Our practical guide features:
• advice on how to construct a phenomenographic research project;
• a thorough overview of the approach’s origins and its evolution;
• examples that show the influence it has across a range of subject and practice areas.
This book will empower readers in making informed decisions regarding the suitability of the phenomenographic approach for their research projects and provide them with the necessary tools to embark on their research journey.
The second chapter acknowledges the people who first posed the questions which led them to craft, test and articulate, what was, at that time, a novel approach, and brings to attention a selection of the phenomenographers and phenomenographic work that has subsequently shaped and progressed it. The terminology associated with phenomenography is often found to be confused and confusing, with different researchers using terms in a variety of ways, some of which are – or can seem to be – contradictory. This part of the book will go back to the founders, the original sources, to disentangle some of this confusion. It will also look at how phenomenography fits into the wider research landscape.
Analysis and interpretation of data forms the fifth chapter. As there is no prescribed way of appraising the data, the authors demonstrate how they each tackled this, paying attention to the tasks involved and to some of the other methods they have found to be useful and interesting from the literature. Phenomenography explicitly acknowledges the role of the researcher whose work it is to articulate how people report to perceive a phenomenon, through their descriptions of it. This goes to the core of what this research approach is all about.
The sixth chapter illustrates some of the ways of presenting findings. Phenomenographic results are usually reported in ‘categories of description’ and in so-called ‘outcome spaces’, and these too can take a variety of forms and formats. The authors share versions from their work to provide some context on how to graphically present study findings. In addition, they offer examples from the wider body of phenomenographic literature, illustrating the creativity that often enriches the presentation of what was learnt from this type of research work.

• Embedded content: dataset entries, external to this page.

Computed values

crystal & system & theory & remark & result \\
\hline
isolated Y⁰–Mo⁰ atom pair & lowest electronic state found, relative to the separate atoms & scalar-relativistic PBE0 & not checked against measurements & interatomic potential at 1.3 Å 45.82 eV; interatomic potential at 1.4 Å 27.57 eV; interatomic potential at 1.5 Å 15.97 eV; interatomic potential at 1.6 Å 8.741 eV; interatomic potential at 1.8 Å 1.687 eV; interatomic potential at 2 Å -0.753 eV \\
isolated He⁰–Ar⁰ atom pair & lowest electronic state found, relative to the separate atoms & scalar-relativistic PBE0 & the same calculation in r2SCAN missed its lab check on noble gases' repulsion below 80 eV & interatomic potential at 0.05 Å 7409.6 eV; interatomic potential at 0.07 Å 4743.0 eV; interatomic potential at 0.1 Å 2836.3 eV; interatomic potential at 0.125 Å 2005.8 eV; interatomic potential at 0.15 Å 1492.3 eV; interatomic potential at 0.2 Å 920.7 eV \\
an isolated pair of neutral Cs and Os atoms & lowest electronic state found, relative to the separate atoms & scalar-relativistic MP2 & not checked against measurements; lacks spin-orbit coupling, which matters here & interatomic potential at 1.2 Å 137.6 eV; interatomic potential at 1.3 Å 88.88 eV; interatomic potential at 1.4 Å 57.10 eV; interatomic potential at 1.5 Å 36.52 eV; interatomic potential at 1.6 Å 22.89 eV; interatomic potential at 1.8 Å 7.945 eV \\
an isolated pair of neutral Mn and Ru atoms & lowest electronic state found, relative to the separate atoms & scalar-relativistic MP2 & not checked against measurements; far from CCSD(T), as second order isn't enough & interatomic potential at 1.2 Å 30.02 eV; interatomic potential at 1.3 Å 14.15 eV \\
an isolated pair of neutral Ba and Hf atoms & lowest electronic state found, relative to the separate atoms & scalar-relativistic ωB97M-V & not checked against measurements; lacks spin-orbit coupling, which matters here & interatomic potential at 1.8 Å 13.16 eV; interatomic potential at 2 Å 5.616 eV; interatomic potential at 2.2 Å 2.097 eV; interatomic potential at 2.4 Å 0.662 eV; interatomic potential at 2.6 Å 0.213 eV \\
an isolated pair of neutral Ga and Rb atoms & lowest electronic state found, relative to the separate atoms & scalar-relativistic r2SCAN & not checked against measurements & interatomic potential at 2 Å 3.400 eV; interatomic potential at 2.2 Å 1.519 eV; interatomic potential at 2.4 Å 0.500 eV; interatomic potential at 2.6 Å -0.029 eV; interatomic potential at 2.8 Å -0.270 eV \\
an isolated pair of neutral He and Zn atoms & lowest electronic state found, relative to the separate atoms & scalar-relativistic Hartree-Fock & not checked against measurements & interatomic potential at 0.6 Å 79.94 eV; interatomic potential at 0.7 Å 49.78 eV; interatomic potential at 0.8 Å 31.43 eV; interatomic potential at 0.9 Å 20.07 eV; interatomic potential at 1 Å 13.11 eV; interatomic potential at 1.1 Å 8.838 eV \\
an isolated pair of neutral Zr and Nb atoms & lowest electronic state found, relative to the separate atoms & scalar-relativistic ωB97M-V & not checked against measurements & interatomic potential at 1.3 Å 43.04 eV; interatomic potential at 1.4 Å 24.77 eV; interatomic potential at 1.5 Å 13.22 eV; interatomic potential at 1.6 Å 6.087 eV; interatomic potential at 1.8 Å -0.636 eV; interatomic potential at 2 Å -2.496 eV \\
an isolated pair of neutral Zn and Zr atoms & lowest electronic state found, relative to the separate atoms & scalar-relativistic r2SCAN & not checked against measurements & interatomic potential at 0.7 Å 571.3 eV; interatomic potential at 0.8 Å 331.1 eV; interatomic potential at 0.9 Å 202.5 eV \\
isolated Si⁰–Ru⁰ atom pair & lowest electronic state found, relative to the separate atoms & scalar-relativistic Hartree-Fock & not checked against measurements & interatomic potential at 1.1 Å 64.36 eV; interatomic potential at 1.2 Å 40.55 eV; interatomic potential at 1.3 Å 25.62 eV; interatomic potential at 1.4 Å 15.71 eV; interatomic potential at 1.5 Å 9.456 eV; interatomic potential at 1.6 Å 5.536 eV \\
isolated He⁰–La⁰ atom pair & lowest electronic state found, relative to the separate atoms & scalar-relativistic Hartree-Fock & not checked against measurements & interatomic potential at 0.1 Å 7571.2 eV; interatomic potential at 0.125 Å 5251.3 eV; interatomic potential at 0.15 Å 3851.5 eV; interatomic potential at 0.2 Å 2288.0 eV; interatomic potential at 0.25 Å 1453.3 eV; interatomic potential at 0.3 Å 968.1 eV \\
isolated Br⁰–Rh⁰ atom pair & lowest electronic state found, relative to the separate atoms & scalar-relativistic Hartree-Fock & not checked against measurements & interatomic potential at 0.3 Å 9680.3 eV; interatomic potential at 0.45 Å 3274.8 eV; interatomic potential at 0.5 Å 2328.2 eV; interatomic potential at 0.6 Å 1268.4 eV; interatomic potential at 0.7 Å 753.0 eV; interatomic potential at 0.8 Å 467.3 eV \\
isolated Ga⁰–Y⁰ atom pair & lowest electronic state found, relative to the separate atoms & scalar-relativistic CCSD(T) & not checked against measurements; less sure, as one determinant describes the pair poorly & interatomic potential at 2.4 Å -0.720 eV \\
isolated As⁰–Mo⁰ atom pair & lowest electronic state found, relative to the separate atoms & scalar-relativistic CCSD(T) & not checked against measurements & interatomic potential at 1 Å 160.9 eV; interatomic potential at 1.1 Å 104.3 eV; interatomic potential at 1.3 Å 43.75 eV; interatomic potential at 1.4 Å 27.30 eV; interatomic potential at 1.5 Å 16.28 eV; interatomic potential at 1.6 Å 8.994 eV \\
isolated Mg⁰–Xe⁰ atom pair & lowest electronic state found, relative to the separate atoms & scalar-relativistic Hartree-Fock & not checked against measurements & interatomic potential at 1.1 Å 86.59 eV; interatomic potential at 1.2 Å 62.44 eV; interatomic potential at 1.3 Å 45.93 eV; interatomic potential at 1.4 Å 34.03 eV; interatomic potential at 1.5 Å 25.23 eV; interatomic potential at 1.6 Å 18.68 eV \\
isolated Ti⁰–Pt⁰ atom pair & lowest electronic state found, relative to the separate atoms & scalar-relativistic LDA & not checked against measurements; lacks spin-orbit coupling, which matters here & interatomic potential at 1.6 Å -0.242 eV; interatomic potential at 1.8 Å -5.100 eV; interatomic potential at 2 Å -6.490 eV \\
an isolated pair of neutral He and Nb atoms & lowest electronic state found, relative to the separate atoms & scalar-relativistic r2SCAN & not checked against measurements & interatomic potential at 1.3 Å 4.986 eV; interatomic potential at 1.4 Å 3.007 eV; interatomic potential at 1.5 Å 1.769 eV; interatomic potential at 1.6 Å 1.013 eV; interatomic potential at 1.8 Å 0.312 eV; interatomic potential at 2 Å 0.104 eV \\
isolated Ni⁰–Pd⁰ atom pair & lowest electronic state found, relative to the separate atoms & scalar-relativistic r2SCAN & not checked against measurements & interatomic potential at 0.3 Å 8174.6 eV; interatomic potential at 0.35 Å 5491.0 eV; interatomic potential at 0.4 Å 3806.8 eV; interatomic potential at 0.45 Å 2729.6 eV; interatomic potential at 0.5 Å 2000.4 eV; interatomic potential at 0.6 Å 1044.6 eV \\
an isolated pair of neutral Li atoms & lowest electronic state found, relative to the separate atoms & scalar-relativistic PBE0 & not checked against measurements & interatomic potential at 0.25 Å 202.9 eV; interatomic potential at 0.3 Å 147.4 eV; interatomic potential at 0.35 Å 109.5 eV; interatomic potential at 0.4 Å 82.46 eV; interatomic potential at 0.45 Å 62.70 eV; interatomic potential at 0.5 Å 48.12 eV \\
an isolated pair of neutral Sn and Bi atoms & lowest electronic state found, relative to the separate atoms & scalar-relativistic PBE0 & not checked against measurements; lacks spin-orbit coupling, which matters here & interatomic potential at 1.2 Å 150.3 eV; interatomic potential at 1.3 Å 97.55 eV; interatomic potential at 1.4 Å 63.73 eV; interatomic potential at 1.5 Å 41.70 eV; interatomic potential at 1.6 Å 27.10 eV; interatomic potential at 1.8 Å 10.65 eV \\
isolated H⁰–Ar⁰ atom pair & lowest electronic state found, relative to the separate atoms & scalar-relativistic PBE0 & not checked against measurements & interatomic potential at 0.6 Å 40.02 eV; interatomic potential at 0.7 Å 23.80 eV; interatomic potential at 0.8 Å 14.78 eV; interatomic potential at 0.9 Å 9.706 eV; interatomic potential at 1 Å 6.722 eV; interatomic potential at 1.1 Å 4.860 eV \\
isolated Ru⁰–In⁰ atom pair & lowest electronic state found, relative to the separate atoms & scalar-relativistic PBE0 & not checked against measurements & interatomic potential at 0.8 Å 592.2 eV; interatomic potential at 0.9 Å 363.6 eV; interatomic potential at 1 Å 233.0 eV; interatomic potential at 1.1 Å 152.2 eV; interatomic potential at 1.2 Å 99.87 eV; interatomic potential at 1.3 Å 65.49 eV \\
pair of neutral Se atoms in vacuum & lowest electronic state found, relative to the separate atoms & scalar-relativistic PBE0 & not checked against measurements & interatomic potential at 1.2 Å 55.68 eV; interatomic potential at 1.3 Å 35.06 eV; interatomic potential at 1.4 Å 21.10 eV; interatomic potential at 1.5 Å 11.72 eV; interatomic potential at 1.6 Å 5.519 eV; interatomic potential at 1.8 Å -1.012 eV \\
an isolated pair of neutral Hf and Pb atoms & lowest electronic state found, relative to the separate atoms & scalar-relativistic Hartree-Fock & not checked against measurements; lacks spin-orbit coupling, which matters here & interatomic potential at 1.2 Å 145.9 eV; interatomic potential at 1.3 Å 98.25 eV; interatomic potential at 1.4 Å 66.94 eV; interatomic potential at 1.5 Å 45.80 eV; interatomic potential at 1.6 Å 31.50 eV; interatomic potential at 1.8 Å 14.89 eV \\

This chapter is dedicated to design issues and, linked to this, some tangible and possible ethical questions and tensions. Qualitative research calls for close relationships between researchers, the participants and the data created. The authors share how they arrived at and named their positionality, demonstrating and re-emphasising how interpretative awareness in research work is crucial. Drawing on examples from their own studies, and a range of others, they synthesised the different steps involved when planning such a research project.